Code:
union u{
char ch[2];
int num;
}val;
The size of a union is the sizeof the largest variable in it, which is inturn machine and OS dependant. Assuming sizeof(char) = 1 and sizeof(int) = 2 on your machine, the sizeof(union u) = 2. Also note that, all the variables in a structure have the same address, hence &val.ch[0] = &val.num
With:
Code:
val.ch[0]='H';
val.ch[1]='I';
You are only initializing the first 2 bytes allocated to it.
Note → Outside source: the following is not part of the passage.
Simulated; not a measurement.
{"defect": "a vacancy of O", "passivant": "Cl", "place": "0.4 Å into the amorphous Al₂O₃ from interface 2, amorphous InGaZnO₄ over amorphous Al₂O₃", "stack": "amorphous Al₂O₃ on amorphous InGaZnO₄", "series": ["the passivants of one O vacancy (at O214, a vacancy of O) in a stack of amorphous Al₂O₃ on amorphous InGaZnO₄, by the passivant"], "model": "The clean cell has 270 atoms and is 11.0 × 11.0 Å in the plane. It repeats 14 Å of amorphous InGaZnO₄ and 11 Å of amorphous Al₂O₃, with no vacuum. The periodic stack has 14 Å of amorphous InGaZnO₄ and 11 Å of amorphous Al₂O₃, with two abrupt interfaces and no hydrogen. Both glasses were melted and quenched together, with walls to keep their cations from mixing, on the learned potential NEP89, and then annealed on the learned potential PET-MAD, while a restraint kept the layers from polarising along the normal. This one was chosen from 8 that r²SCAN relaxed, by their energies, gaps, built-in fields and odd coordinations. r²SCAN aged it by keeping whichever of 630 local disturbances lowered it, and relaxed its atoms and its period at a fixed area. The disorder of so small a cell leaves a built-in field of about 0.4 V/nm in the amorphous InGaZnO₄, in r²SCAN. It is one model of many possible local structures.", "method": "Plane-wave PAW DFT in our DFT code, with waves that fade out about a cutoff of 510 eV and end at 561, the one k-point (¼, ¼, ¼) and 0.01 eV of Gaussian smearing. The meta-GGA r²SCAN and the screened hybrid HSE06 each relaxed all the atoms, at a fixed lattice. The learned potential PET-MAD, which knows no charge, relaxed 60 starts of the bare defect and 46 with the passivant, and proposed their forms. Rough neutral single points, and then the relaxed states' orbitals, suggested which charges could be stable with the Fermi level between about -0.1 and 4.2 eV on HSE06's scale below. No charge past ±4 was tried, nor past ±2 in a cell that differs from the clean one only by an O atom or an added H. r²SCAN relaxed the likeliest forms, and any that were built by rule, with the charge +2, +1 or 0 when bare and +1 or 0 with the passivant. In each charge that the bare defect or the passivated one held, it also relaxed any new form among the lowest two that another learned potential found from those forms and 32 or more distortions. For the bare and the passivated defect that search had two rounds, whose starts and forms are counted together, repeats included. The second had more and other distortions, and handed up to twice as many forms to r²SCAN. HSE06 relaxed the lowest of them, and further starts. Each charge's lowest state was then solved again with a free spin and a search for lower electronic states. A charge counts only if it stays at the defect, and its periodic images are removed by this study's own solution of Komsa and Pasquarello's model for layered dielectrics. The single points are only of the charges that HSE06 holds. So small a cell can't show a shallow level. A layer's band edges are calculated apart, in the same functional on a k-mesh, and lined up by the potential at its inner atoms. They are the bulk material's, and lack a thin layer's confinement, though a monolayer's are those of the lone sheet. A crystal's have r²SCAN's shift from spin–orbit coupling, which nothing else has, and a glass's lie in the tails of its bands. No energy has vibrations or temperature.", "known_errors": "Against 10 measured activation energies of H₂'s reaction with dangling bonds and of the H's loss, with zero-point terms, HSE06 was 0.35 eV off on average (16% of their size). That missed our marks, but beat predicting no change between like cases. The others' mean misses were: HISS 0.36 eV (17%), r²SCAN 0.39 eV (18%). At the Si and Ge of a channel, its barriers counted from H₂ in the gas were on average 0.33 eV too low (21%), and its energies to free an H atom 0.48 eV too high (18%). Those are all in Si, SiGe, SiC or SiO₂, and no other material's, passivant's or step's energy was checked. r²SCAN's anharmonic X–H stretches were on average 2.2% from 12 measured ones, some of them on free surfaces. That missed our marks, but beat predicting no change between like cases. Against 10 measured levels of dangling bonds at Si and SiC under SiO₂, HSE06 was 0.58 eV off on average (28% of the gap). That failed our check, as it did no better between like cases than predicting no change. On Si its +1/0 levels were on average 0.31 eV too low (28%), and its 0/−1 levels 0.13 eV too high (12%). On SiC those of a C adatom over a second-layer C, which may not be the measured centre, were 2.01 eV too high (62%). Against 46 measured levels of main-group defects in bulk crystals, placed in the middle of such stacks' channels, HSE06 gave a value for 43, and was 0.13 eV off on average (7% of the gap). That missed our marks, but beat predicting no change between like cases. Against 24 measured levels of transition metals placed likewise, HSE06 was 0.18 eV off on average (13% of the gap). That passed our check. Against 9 measured levels in insulators, which are less surely assigned, HSE06 gave a value for 7, and was 0.54 eV off on average (8% of the insulator's calculated gap), mostly too low. That missed our marks, but beat predicting no change between like cases. Against 36 measured valence offsets at insulators, HSE06 was 0.73 eV off on average (36% of their size), mostly too low. That missed our marks, but beat predicting no change between like cases. HSE06's isotropic hyperfine couplings were a median of 22% from 9 measured ones. That missed our marks, but beat predicting no change between like cases. This stack's HSE06 barrier for holes from amorphous InGaZnO₄ into amorphous Al₂O₃, as a mean over its interfaces, is 1.21 eV (127%) under one laboratory's measurement, and has the opposite sign, so which side's band edge is the higher is probably wrong here. A 4×4 k-mesh moved r²SCAN's formation energies of seven defects by up to 0.03 eV (about 1%) in a stack on Si that is 12 Å wide, and a Si vacancy's by 0.18 eV (about 5%) in one of 11 Å. The search for forms had one round unless the method says two, and it can miss a lower one, above all in a glass. After one round, a harder search put some charge over 0.1 eV lower in r²SCAN in 18 of 70 random defects, by 0.55 eV on average (19% of those formation energies) and up to 1.3. After two, a third round did so in 8 of 50 others, by 0.47 eV on average (23% of those formation energies) and up to 1.0. A state with fewer than two unpaired electrons had our DFT code's light search for lower electronic states, and its standard one lowered none of 180 such states. In 42 defects, VASP's r²SCAN levels on the same structures differed by 0.02 eV on average (1.0% of the first layer's HSE06 gap). In 29 cases drawn at random, a wider search from another seed found a passivated form over 0.1 eV lower in r²SCAN for 8, by up to 0.30 eV (7% of its binding energy). In 23 cases, VASP's r²SCAN binding energy on the same structures differed by 0.03 eV on average (0.6%).", "notes": ["In HSE06 the valence band of amorphous Al₂O₃ reaches into the gap of amorphous InGaZnO₄, to 0.15 eV, so a level or a Fermi level under that lies in that band.", "Bare: In HSE06 these atoms have left their sites in the clean stack, by up to 1.7 Å: in charge +2, Zn46, Zn49, Al148 and Al177. The energies and levels of such a charge include that rearrangement.", "Bare: In HSE06 the far atoms' potential fits the model of charge +2 poorly, so its correction is less sure.", "Bare: No vacancy was annealed. An ionic glass can close up around an ionised one, so charge +2 may reach lower forms, which would raise its levels. In two bulk cells of amorphous IGZO, anneals gained 0.5 to 0.9 eV, though much of that may have been the glass's own ageing.", "Bare: The defect may have further levels in its own layer's wider gap, since a charge whose orbital lies in the bands of amorphous InGaZnO₄ can't be kept on it here.", "Bare: At a level outside the gap of amorphous InGaZnO₄, one of the two charges would in time give its carrier to those bands. It stays at the defect here, since this thin cell's gap is wider or its own atoms hold it.", "With the passivant: Other charges were tried only in r²SCAN, which gave none that HSE06 took up. This cell can't show a shallow level.", "With the passivant: The defect may have further levels in its own layer's wider gap, since a charge whose orbital lies in the bands of amorphous InGaZnO₄ can't be kept on it here."], "conventions": "Edges, levels and orbitals count from each functional's own valence edge of amorphous InGaZnO₄, where that layer comes nearest to the bare defect. A built-in field makes that edge vary with depth, which moves any energy that changes the charge. A binding energy is what it takes to remove the passivant, and a reaction energy is negative where passivation gives energy off. An energy at an edge or at mid-gap has the Fermi level there in amorphous InGaZnO₄, and each defect in its lowest held charge. Atoms keep their numbers in the clean stack, added ones follow those, and z runs across the layers. Each near atom is at its periodic image nearest the defect, so a bond may cross the cell's edge. An IAO charge is an atom's charge in our DFT code's intrinsic atomic orbitals.", "band_edges_eV": {"HSE06": {"amorphous InGaZnO₄": {"valence": 0.0, "conduction": 2.62}, "amorphous Al₂O₃": {"valence": 0.15, "conduction": 5.58}}, "HISS": {"amorphous InGaZnO₄": {"valence": 0.0, "conduction": 3.55}, "amorphous Al₂O₃": {"valence": 0.08, "conduction": 6.59}}, "TASK": {"amorphous InGaZnO₄": {"valence": 0.0, "conduction": 2.47}, "amorphous Al₂O₃": {"valence": 0.04, "conduction": 6.16}}, "r²SCAN": {"amorphous InGaZnO₄": {"valence": 0.0, "conduction": 1.51}, "amorphous Al₂O₃": {"valence": 0.12, "conduction": 4.49}}}, "binding_energy_eV": {"against a free Cl atom": {"with both in charge +1": {"HSE06": 2.95, "HISS": 3.15, "r²SCAN": 3.16}, "at the valence edge": {"HSE06": -1.12, "HISS": -1.58, "r²SCAN": 0.15}, "at mid-gap": {"HSE06": 0.19, "HISS": 0.2, "r²SCAN": 0.9}, "at the conduction edge": {"HSE06": 1.51, "HISS": 1.98, "r²SCAN": 1.66}}}, "reaction_energy_at_mid-gap_eV": {"exchanging atoms with Cl₂ molecules": {"HSE06": 1.11, "HISS": 1.01, "r²SCAN": 0.39}, "from HCl, giving off 1/2 H₂": {"HSE06": 2.09, "HISS": 2.03, "r²SCAN": 1.36}}, "effect on the gap of amorphous InGaZnO₄": {"bare, it has the charge +2 across the gap, as a fixed charge or an ionised donor; with the passivant, it has the charge +1 across the gap, as a fixed charge or an ionised donor": ["HSE06", "HISS", "r²SCAN"]}, "lowest_held_charges_as_the_Fermi_level_rises_through_that_gap": {"bare": {"HSE06": ["+2"], "HISS": ["+2"], "TASK": ["+2"],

And now, the lower 8bits of the variable 'num' has the value 'H' and the higher order 8bits has the value 'I'. So, the data at &val (or &val.ch[0] or &val.num) would look like:
&val.ch[0] &val.ch[1]
---------- ----------
01001001 01001000
'I' 'H'
<< is the Left Shift Operator and >> is the Right Shift Operator, which shift's each bit left/right the specified number of times.
Thus:
(0100100101001000 >> 8) = 0000000001001001 = 01001001 = 'I'
Code:
printf("La union contiene %c y %c\n",x,x>>8);
The first argument will print 'H' (since it's a char you are printing, only the first 8bits will be considered, which are: 01001000 = 'H') and then when you x>>8, 'I' will be produced.
All the operations and results are assumed to be on the little-endian machines.